The Who may have this week announced two Wembley dates, but rumours abound that they are to give up touring? Don't fret too much. You'll still be able to see Pete Townshend, alive and well and delivering biscuits on the internet.

When not bashing out classic riffs he's playing teaboy, sound man and sidekick to Rachel Fuller, his girlfriend of 10 years, in the enjoyably unprofessional webcasts she hosts at www. intheattic.tv.

Whether they're in a tiny room in Townshend's Oceanic recording studio, or backstage at various gigs around Europe and America, the pair can be seen nattering about random topics and jamming acoustically with whichever of today's hottest bands happens to be nearby.

Fuller, 33, started the show last year as a boost for her own singing career, but with Townshend loitering in the background, audiences of up to 35,000 are logging on and guests including The Kooks, Razorlight and The Flaming Lips are signing up.

Next Wednesday, 19 of the show's best live songs will go on sale in the iTunes store. By bands including Editors, the Zutons and the Raconteurs, the recordings are lo-fi and bracketed with confused chatter, but offer a unique, spontaneous take of plenty of recent hits.

And yet Townshend's relationship with the internet hasn't always been such a rewarding one. Fascinated for some years by its potential, in 2003 he received a police caution for accessing a child pornography website. Then last year he was pressured by the press to take down the fictional story he was blogging, The Boy Who Heard Music, because it contained a sex scene between teenagers.

However, he continues to see the web as an inspiring medium. He enthuses about music sites such as Pitchfork, Prefix and MySpace and loves the idea that thousands of people are watching his cheap, scatty chat show.

"That mobilisation of masses of people at a particular moment is what makes the internet so interesting," he says, when we meet in his riverside studio. "Last summer we were doing In the Attic to 10,000 or 15,000 people, then I was going straight out and playing to the same number of Who fans in a big field."

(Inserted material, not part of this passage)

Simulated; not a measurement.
{"formula": "BaFe2Se3", "space_group": "Pmc2_1", "property": "lattice thermal conductivity", "of": {"temperature_K": 600}, "method": {"name": "the phonons' Boltzmann equation with three-phonon, four-phonon and isotope scattering but none by spins, and wave-like tunnelling between branches, on forces from r²SCAN+rVV10", "program": "The DFT code, phono3py 4.13 and FourPhonon 1.3, with our own scripts for the force constants", "known_error": "In our tests near 300 K, some in PBEsol, crystals that were too anharmonic for this method or had imaginary modes came out at 0.3 to 4 times the measured value."}, "notes": ["The forces are those of the antiferromagnetic state that was calculated, at 0 K. Heat that the spins carry is left out, and so is their scattering of phonons. That scattering would lower the lattice's part, above all where the spins are disordered. In our test at 300 K, MnF₂, MnO and MnTe, and NiO and Fe₂O₃ with a U, came out at 0.7 to 1.4 times their measured conductivities, but Cr₂O₃ at 3.4 times.", "An element's sites are numbered in the order in which the structure lists them.", "Wavevectors q are in the reciprocal axes of the conventional cell.", "The remaining notes are on the crystal's structure and ground state.", "Without a U, the gap in r²SCAN+rVV10 of a compound with moments on an open d shell can be several times too narrow.", "r²SCAN+rVV10 can choose the wrong magnetic order, or give one to a crystal that really has none."], "caution": "Some of these results are doubtful; see the notes after them.", "structure": {"cell": {"a": 5.374, "b": 9.146, "c": 12.08}, "sites": [["Ba", "2a", 0, 0.2239, 0], ["Ba", "2b", 0.5, 0.2711, 0.3681], ["Fe", "4c", 0.2638, 0.1114, 0.6797], ["Fe", "4c", 0.2647, 0.3971, 0.6956], ["Se", "2a", 0, 0.0608, 0.2775], ["Se", "2a", 0, 0.2676, 0.5656], ["Se", "2a", 0, 0.4838, 0.3292], ["Se", "2b", 0.5, 0.0115, 0.0403], ["Se", "2b", 0.5, 0.2396, 0.8267], ["Se", "2b", 0.5, 0.4248, 0.093]], "relaxed_in": "r²SCAN+rVV10", "starting_structure": "a measured one from the Crystallography Open Database"}, "values": {"conductivity_W_per_m_K": null}, "ground_state": {"method": "r²SCAN+rVV10", "program": "dft", "energy_above_hull_meV_per_atom": 0, "magnetic_order": "antiferromagnetic"}, "notes_on_the_results": {"notes": ["Those differ slightly, which adds to the error of any difference between the runs, and can by itself fail a check.", "The conductivity isn't settled, since at 600 K the calculated widths of its phonons are on average 10.1% of their frequencies, and we trust this perturbation theory only up to 8%. Without four-phonon scattering, whose calculated rates are unsure once they are so high, the mean width would be 5.5%. The fitted force constants give no imaginary phonon.", "The solution itself came to 0.38 W/(m K), as a mean over directions. That and the figures below may be far off, and count as no values. In our tests, crystals that were too anharmonic mostly came out at 0.4 to 0.9 times their measured conductivities, but CuI at 4 times. The force constants were fitted to the forces in 36 randomly displaced supercells, with Born charges found by perturbation theory with PBEsol+U, on the crystal as relaxed in that, with a U of 3.5 eV on Fe.", "By direction, the solution came to 0.59 W/(m K) along a, 0.30 along b and 0.24 along c.", "The heat capacity is 1.65 MJ/(m³ K). In displacements as large as classical thermal motion's, the cubic forces are 30% of the harmonic ones. The strongest bonds set that figure, which says little of a loosely held atom. Over all the modes, most of which carry little heat, the phonons' widths are on average 10.1% of their frequencies, and would be 5.5% without four-phonon scattering. Four-phonon collisions make 28% of the scattering of those that carry the heat.", "Half of the heat is carried by phonons below 38 cm⁻¹, and nine tenths below 203, in a spectrum that reaches 300. Half is carried by free paths of over 1.4 nm, in modes that hold 1.5% of the heat capacity. Half is carried by phonons that are faster than 1.4 km/s, and half by those that live longer than 1.2 ps. These medians follow whichever modes still carry the heat, so more scattering can raise them. Those figures are of the mean over directions. In the worst one, half of the heat is carried by modes that hold 0.13% of the heat capacity, and the carriers' velocities have a median component that way of 1.3 km/s, and their lifetimes a median of 4.0 ps. In the best, those are 3.0%, 1.1 km/s and 0.81 ps.", "By frequency, in steps of 25 cm⁻¹ from zero, the shares of the heat are 35, 21, 9, 7, 4, 6, 4, 3, 5 and 3%, with 3% above 250. By branch, counted from the lowest at each wavevector, the first 6 carry 18, 15, 14, 3, 1 and 2%, and the other 66 together 47%.", "These are the 8 modes with the largest shares of the heat on this mesh of 275 wavevectors, each with its number of equivalent wavevectors, its frequency, speed and lifetime, and their joint share: branch 3 at q = (1/11, 0, 1/5), ×4, 28 cm⁻¹, 3.5 km/s, 4.3 ps, 4.1%; branch 3 at q = (1/11, 0, 0), ×2, 22 cm⁻¹, 3.8 km/s, 5.7 ps, 3.6%; branch 3 at q = (0, 0, 1/5), ×2, 16 cm⁻¹, 2.8 km/s, 10 ps, 3.5%; branch 1 at q = (1/11, 1/5, 0), ×4, 17 cm⁻¹, 1.8 km/s, 8.2 ps, 2.5%; branch 1 at q = (1/11, 1/5, 1/5), ×8, 18 cm⁻¹, 1.6 km/s, 5.8 ps, 2.5%; branch 2 at q = (1/11, 0, 0), ×2, 12 cm⁻¹, 2.1 km/s, 12 ps, 2.3%; branch 1 at q = (0, 1/5, 1/5), ×4, 14 cm⁻¹, 1.5 km/s, 9.7 ps, 2.1%; branch 2 at q = (0, 1/5, 0), ×2, 15 cm⁻¹, 2.1 km/s, 7.7 ps, 2.0%. The modes nearest Γ also stand for the longer waves that the mesh misses, so their shares, and those of the lowest frequencies, depend on the mesh. The four-phonon rates are sampled at random, so the lifetime and share of a mode that is scattered mostly that way can be far off.", "It would be 30% higher without four-phonon scattering, 1% higher with one isotope of each element, and the same by relaxation times, which treat every collision as resisting the flow. Tunnelling between modes gives 50% of it, or 0.19 W/(m K), which is left out of the shares of the heat above. Our own correction for the longest sound waves, which phono3py's mesh samples poorly, gives 6% of the conductivity. In grains of 100 nm, whose walls scatter every phonon, it is 0.36 W/(m K), or 95% as much. That includes 0.19 W/(m K) of tunnelling, which was calculated again with the walls' scattering added to the modes' widths. Of the heat in those grains, tunnelling aside, half is carried below 45 cm⁻¹ and nine tenths below 204, and the lowest three branches carry 44%. With tunnelling, the conductivity within such a grain is 0.58 W/(m K) along a, 0.29 along b and 0.22 along c. Tunnelling isn't calculated again for the mean values without four-phonon scattering and with one isotope of each element, but is held at 0.19 W/(m K).", "By the fitted force constants, the lowest optical mode at Γ is 31 cm⁻¹, with 75% of its kinetic energy on Se (27% on Se6 and 14% on Se4), 15% on Ba (12% on Ba2) and 10% on Fe; and the lowest mode of the waves that double the cell, at q = (0, 0, 1/2), is 25 cm⁻¹, moving the atoms mostly along b, with 51% of its kinetic energy on Se (13% on Se6 and 11% on Se4), 31% on Ba (16% on Ba2 and 15% on Ba1) and 18% on Fe. Under 40 cm⁻¹ the fit can be off by tens of cm⁻¹, and can hide a weak instability. A mode can be low because its atoms are heavy, so these shares needn't show which atom is held most loosely.", "At 600 K its phonons are strongly damped. Heat then also shifts their frequencies, which is left out, and can change the value by a third or more.", "A separate calculation of its harmonic spectrum, by frozen waves, found no imaginary mode at its own wavevectors.", "The remaining notes are on the crystal's structure and ground state.", "The crystal's relaxation began in space group Pnma with 24 atoms in the primitive cell, and didn't keep that symmetry."]}, "run_times": {"this_property": ["Drawing of randomly displaced supercells: 3 s on 4 vCPUs (Intel Xeon).", "r²SCAN+rVV10 single point, 40 runs (spin-polarised): from 42 s (144 atoms, 1 k-point) to 6.8 min (240 atoms, 2 k-points) on 16 vCPUs, summing to 2.2 h.", "PBEsol+U single point (48 atoms, 16 k-points, spin-polarised): 32 s on 16 vCPUs (AMD EPYC).", "PBEsol+U relaxation, 2 runs (48 atoms, 16 k-points, spin-polarised): 4.0 min (2 steps) and 11 min (9 steps) on 16 vCPUs (AMD EPYC).", "PBEsol+U single point, 2 runs (48 atoms, spin-polarised): 4.5 min (36 k-points) and 7.6 min (48 k-points) on 16 vCPUs (AMD EPYC).", "PBEsol+U single point with band energies, 3 runs (48 atoms, 36 k-points, spin-polarised): from 5.1 min (bands at 10 k-points) to 14 min (bands at 47 k-points) on 16 vCPUs (AMD EPYC), summing to 29 min.", "PBEsol+U DFPT permittivity and Born charges with their ground state (48 atoms, 3×3×3 k-mesh, 4×4×4 k-mesh for the field's response in a reduced basis, spin-polarised): 83 min on 32 vCPUs (Intel Xeon).", "phono3py and FourPhonon, phonon Boltzmann transport with three-phonon scattering and randomly sampled four-phonon processes, after a fit of force constants to given forces (24 atoms, 275 three-phonon q-points): 6.9 min on 16 vCPUs (AMD EPYC).", "Together these used 96 vCPU-hours."]}}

With just one static camera and no director, there is no pretence of professionalism. This week the pair were due to go live to the world at 4pm, but they were still chatting to me with five minutes to go and their special guest, Andrew Stockdale from Aussie rockers Wolfmother, hadn't shown up.

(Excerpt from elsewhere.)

["Si", 0.8, 0.6, 0.2931], ["Si", 0.1, 0.7, 0.2931], ["C", 0.25, 0.25, 0.2565], ["C", 0.35, 0.95, 0.2565], ["C", 0.45, 0.65, 0.2565], ["C", 0.55, 0.35, 0.2565], ["C", 0.65, 0.05, 0.2565], ["C", 0.75, 0.75, 0.2565], ["C", 0.85, 0.45, 0.2565], ["C", 0.95, 0.15, 0.2565], ["C", 0.05, 0.85, 0.2565], ["C", 0.15, 0.55, 0.2565], ["Si", 0.1, 0.2, 0.2199], ["Si", 0.2, 0.9, 0.2199], ["Si", 0.3, 0.6, 0.2199], ["Si", 0.4, 0.3, 0.2199], ["Si", 0.5, 1.0, 0.2199], ["Si", 0.6, 0.7, 0.2199], ["Si", 0.7, 0.4, 0.2199], ["Si", 0.8, 0.1, 0.2199], ["Si", 0.9, 0.8, 0.2199], ["Si", 1.0, 0.5, 0.2199], ["C", 0.15, 0.05, 0.1832], ["C", 0.45, 0.15, 0.1832], ["C", 0.35, 0.45, 0.1832], ["C", 0.65, 0.55, 0.1832], ["C", 0.55, 0.85, 0.1832], ["C", 0.85, 0.95, 0.1832], ["C", 0.75, 0.25, 0.1832], ["C", 0.05, 0.35, 0.1832], ["C", 0.95, 0.65, 0.1832], ["C", 0.25, 0.75, 0.1832], ["Si", 0.0, 0.0, 0.1466], ["Si", 0.3, 0.1, 0.1466], ["Si", 0.2, 0.4, 0.1466], ["Si", 0.5, 0.5, 0.1466], ["Si", 0.4, 0.8, 0.1466], ["Si", 0.7, 0.9, 0.1466], ["Si", 0.6, 0.2, 0.1466], ["Si", 0.9, 0.3, 0.1466], ["Si", 0.8, 0.6, 0.1466], ["Si", 0.1, 0.7, 0.1466], ["C", 0.25, 0.25, 0.1099], ["C", 0.35, 0.95, 0.1099], ["C", 0.45, 0.65, 0.1099], ["C", 0.55, 0.35, 0.1099], ["C", 0.65, 0.05, 0.1099], ["C", 0.75, 0.75, 0.1099], ["C", 0.85, 0.45, 0.1099], ["C", 0.95, 0.15, 0.1099], ["C", 0.05, 0.85, 0.1099], ["C", 0.15, 0.55, 0.1099], ["Si", 0.0982, 0.2036, 0.0739], ["Si", 0.1987, 0.9017, 0.0733], ["Si", 0.3027, 0.6017, 0.0718], ["Si", 0.4005, 0.3024, 0.074], ["Si", 0.4986, 0.9981, 0.0734], ["Si", 0.5972, 0.6964, 0.0714], ["Si", 0.7016, 0.3983, 0.0732], ["Si", 0.8023, 0.0973, 0.0735], ["Si", 0.9008, 0.7986, 0.0727], ["Si", 0.9998, 0.5017, 0.0728], ["C", 0.1474, 0.0555, 0.0381], ["C", 0.4508, 0.1512, 0.0392], ["C", 0.3536, 0.4499, 0.0352], ["C", 0.6512, 0.5448, 0.0353], ["C", 0.544, 0.847, 0.0332], ["C", 0.8513, 0.948, 0.0363], ["C", 0.7534, 0.2459, 0.0375], ["C", 0.0508, 0.3532, 0.0364], ["C", 0.9501, 0.6499, 0.0353], ["C", 0.2492, 0.753, 0.0352], ["Si", 0.0025, 0.0011, 0.0001], ["Si", 0.2951, 0.1203, 0.0051], ["Si", 0.1991, 0.4072, 0.9995], ["Si", 0.5123, 0.4706, 0.9982], ["Si", 0.381, 0.8305, 0.997], ["Si", 0.7022, 0.8951, 0.0002], ["Si", 0.6048, 0.1857, 0.0035], ["Si", 0.9009, 0.3001, 0.0012], ["Si", 0.8002, 0.5981, 0.9986], ["Si", 0.0987, 0.6999, 0.9979], ["Al", 0.1256, 0.229, 0.7677], ["O", 0.8274, 0.9416, 0.4635], ["O", 0.8319, 0.328, 0.6261], ["O", 0.4279, 0.5772, 0.5809], ["O", 0.7668, 0.1318, 0.7018], ["Al", 0.8849, 0.9704, 0.6077], ["Ti", 0.5653, 0.0813, 0.5883], ["N", 0.1535, 0.5501, 0.9665], ["O", 0.1917, 0.0115, 0.8903], ["O", 0.061, 0.8308, 0.6929], ["O", 0.7688, 0.867, 0.6397], ["O", 0.2369, 0.7535, 0.5812], ["Ti", 0.0287, 0.508, 0.772], ["O", 0.13, 0.5739, 0.8177], ["O", 0.2489, 0.1731, 0.4883], ["O", 0.1708, 0.1356, 0.8167], ["Ti", 0.0807, 0.1956, 0.5176], ["O", 0.914, 0.9132, 0.8216], ["O", 0.6253, 0.7486, 0.5651], ["O", 0.101, 0.5966, 0.7216], ["O", 0.0493, 0.141, 0.7225], ["O", 0.9069, 0.6369, 0.4651], ["O", 0.5578, 0.3208, 0.9754], ["O", 0.4501, 0.1442, 0.7306], ["O", 0.6249, 0.8355, 0.7958], ["Al", 0.9485, 0.4752, 0.6261], ["O", 0.7605, 0.0753, 0.581], ["O", 0.8078, 0.8751, 0.7255], ["O", 0.6465, 0.6275, 0.7257], ["O", 0.3731, 0.6925, 0.7681], ["O", 0.1695, 0.834, 0.8066], ["Al", 0.1882, 0.8584, 0.9227], ["Ti", 0.278, 0.6006, 0.6169], ["Ti", 0.4442, 0.3187, 0.7353], ["O", 0.1034, 0.5456, 0.6007], ["Al", 0.8324, 0.0506, 0.852], ["O", 0.3696, 0.8238, 0.8556], ["Ti", 0.7764, 0.252, 0.7568], ["O", 0.2478, 0.2568, 0.9752], ["O", 0.1294, 0.7189, 0.887], ["Al", 0.1744, 0.5401, 0.9034], ["N", 0.3619, 0.7563, 0.4955], ["Al", 0.1171, 0.0084, 0.6879], ["O", 0.3478, 0.773, 0.9441], ["O", 0.3204, 0.3931, 0.6257], ["Al", 0.5397, 0.7521, 0.7497], ["O", 0.7551, 0.2526, 0.4625], ["O", 0.5705, 0.8602, 0.4631], ["Al", 0.4121, 0.0158, 0.6912], ["Al", 0.6907, 0.9659, 0.6853], ["Al", 0.2809, 0.6874, 0.8266], ["N", 0.0625, 0.8581, 0.9693], ["Al", 0.2648, 0.9764, 0.8336], ["O", 0.4858, 0.1558, 0.4646], ["Ti", 0.996, 0.737, 0.8329], ["O", 0.4955, 0.562, 0.9549], ["N", 0.583, 0.2796, 0.5783], ["O", 0.953, 0.1526, 0.9753], ["O", 0.8525, 0.3711, 0.7122], ["Al", 0.4454, 0.6557, 0.9097], ["O", 0.3494, 0.4481, 0.4636], ["Ti", 0.1996, 0.2484, 0.6283], ["O", 0.3408, 0.9865, 0.9759], ["Ti", 0.1112, 0.1924, 0.876], ["O", 0.9165, 0.2714, 0.5372], ["Ti", 0.4233, 0.7771, 0.5496], ["O", 0.8692, 0.6955, 0.8734], ["O", 0.4504, 0.9702, 0.5605], ["O", 0.0599, 0.3413, 0.6555], ["O", 0.0524, 0.3436, 0.465], ["O", 0.5857, 0.7334, 0.8854], ["Ti", 0.5444, 0.9062, 0.8493], ["O", 0.9745, 0.325, 0.7853], ["N", 0.6274, 0.3603, 0.7575], ["O", 0.6374, 0.5455, 0.4637], ["O", 0.7551, 0.0953, 0.7986], ["N", 0.9073, 0.6548, 0.7762], ["O", 0.6422, 0.5514, 0.633], ["O", 0.2695, 0.9293, 0.718], ["O", 0.2598, 0.3446, 0.7532], ["O", 0.0398, 0.0317, 0.4921], ["Ti", 0.0529, 0.6984, 0.5586], ["O", 0.7146, 0.9511, 0.8829], ["Al", 0.7467, 0.7744, 0.9069], ["O", 0.336, 0.5673, 0.8729], ["O", 0.1631, 0.1959, 0.5731], ["Ti", 0.2352, 0.7404, 0.7208], ["O", 0.8492, 0.4457, 0.9749], ["O", 0.1114, 0.694, 0.5006], ["O", 0.9328, 0.1699, 0.8773], ["O", 0.6511, 0.0438, 0.9759], ["Al", 0.9178, 0.2239, 0.6752], ["Ti", 0.6883, 0.4741, 0.6975], ["O", 0.1381, 0.3668, 0.8885], ["Ti", 0.9219, 0.7157, 0.7138], ["O", 0.8769, 0.5891, 0.5785], ["Al", 0.7792, 0.2596, 0.5739], ["O", 0.521, 0.3815, 0.6788], ["O", 0.5385, 0.887, 0.71], ["O", 0.5468, 0.0484, 0.6485], ["O", 0.2651, 0.0948, 0.6582], ["N", 0.7524, 0.7509, 0.9682], ["O", 0.9633, 0.8494, 0.5741], ["Al", 0.7824, 0.9187, 0.7808], ["O", 0.3232, 0.6787, 0.672], ["Ti", 0.7399, 0.6945, 0.6052], ["Ti", 0.5119, 0.42, 0.6128], ["O", 0.4401, 0.0452, 0.8319], ["O", 0.9873, 0.069, 0.6442], ["O", 0.8727, 0.5947, 0.668]]}, "definitions": "The barrier for holes is the channel's valence edge less the insulator's, and that for electrons is the insulator's conduction edge less the channel's. By our own rule, the glass's valence edge passes over one filled level for every 20 anions, which in oxides usually puts it 0.2 to 0.7 eV under the highest, and with nitrogen can put it further. Its conduction edge passes over up to as many empty levels that are spread over fewer than ten atoms.", "run_times": ["r²SCAN and HSE06 on the channel's crystal in our DFT code (8 atoms): 9 s on 16 vCPUs (AMD EPYC).", "melt, quench and vibrations of the glass with PET-MAD, 6 runs (112 atoms): 2,227 to 2,305 s each on 4 vCPUs (AMD EPYC).", "r²SCAN relaxation of the glass in our DFT code, 6 runs (112 atoms): 220 to 938 s each on 16 vCPUs (AMD EPYC).", "levels of the glass in our DFT code, once with HSE06 and twice with dielectric-dependent PBE0, 6 runs (112 atoms): 280 to 652 s each on 16 vCPUs (AMD EPYC).", "melt and quench of the insulator on the channel with PET-MAD, 10 runs (240 atoms): 618 to 1,605 s each on 16 vCPUs (AMD EPYC, Intel Xeon).", "r²SCAN relaxation of the stack in our DFT code, 10 runs (240 atoms): 84 to 164 s each on 16 vCPUs (AMD EPYC, Intel Xeon)."]}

It's the show's haphazard nature which means that it can be presented anywhere - this year there are plans for a broadcast before the Who's set at Glastonbury, during the Texas SXSW festival (where Townshend is a keynote speaker) and on stage at New York's Public Theatre with Lou Reed, as well as in the Richmond studio, when they can be bothered.

"There's no camerawork trying to make me look cool," says Fuller. "It takes all the pressure off, and that's what's rare about it, the informality."

The couple have definitely tapped into something. What we want from our heroes is that lack of pretension, and constant access. We don't expect to hear from them only when they have a new album out.

Musicians as big as Patti Smith and as grumpy as Brian May now run their own blogs, and to see someone as worshipped as Townshend simply sitting nodding along in the background, jamming with The Fratellis or bringing in tea, adds a fascinating human dimension to the rock-god illusion.

Electric Ballroom in trouble again

Following last week's story about the bleak future of the Astoria, act quickly and you can have a say in the future of another historic London venue.

The Electric Ballroom was granted a reprieve from demolition a couple of years ago, but now Camden council is in the middle of a new public consultation about what is to be done with the area around the Tube station.

"We don't need more Pret a Mangers, Starbucks and Gaps," insists Kate Fuller, the Ballroom's managing director, whose family has owned the place since the Thirties.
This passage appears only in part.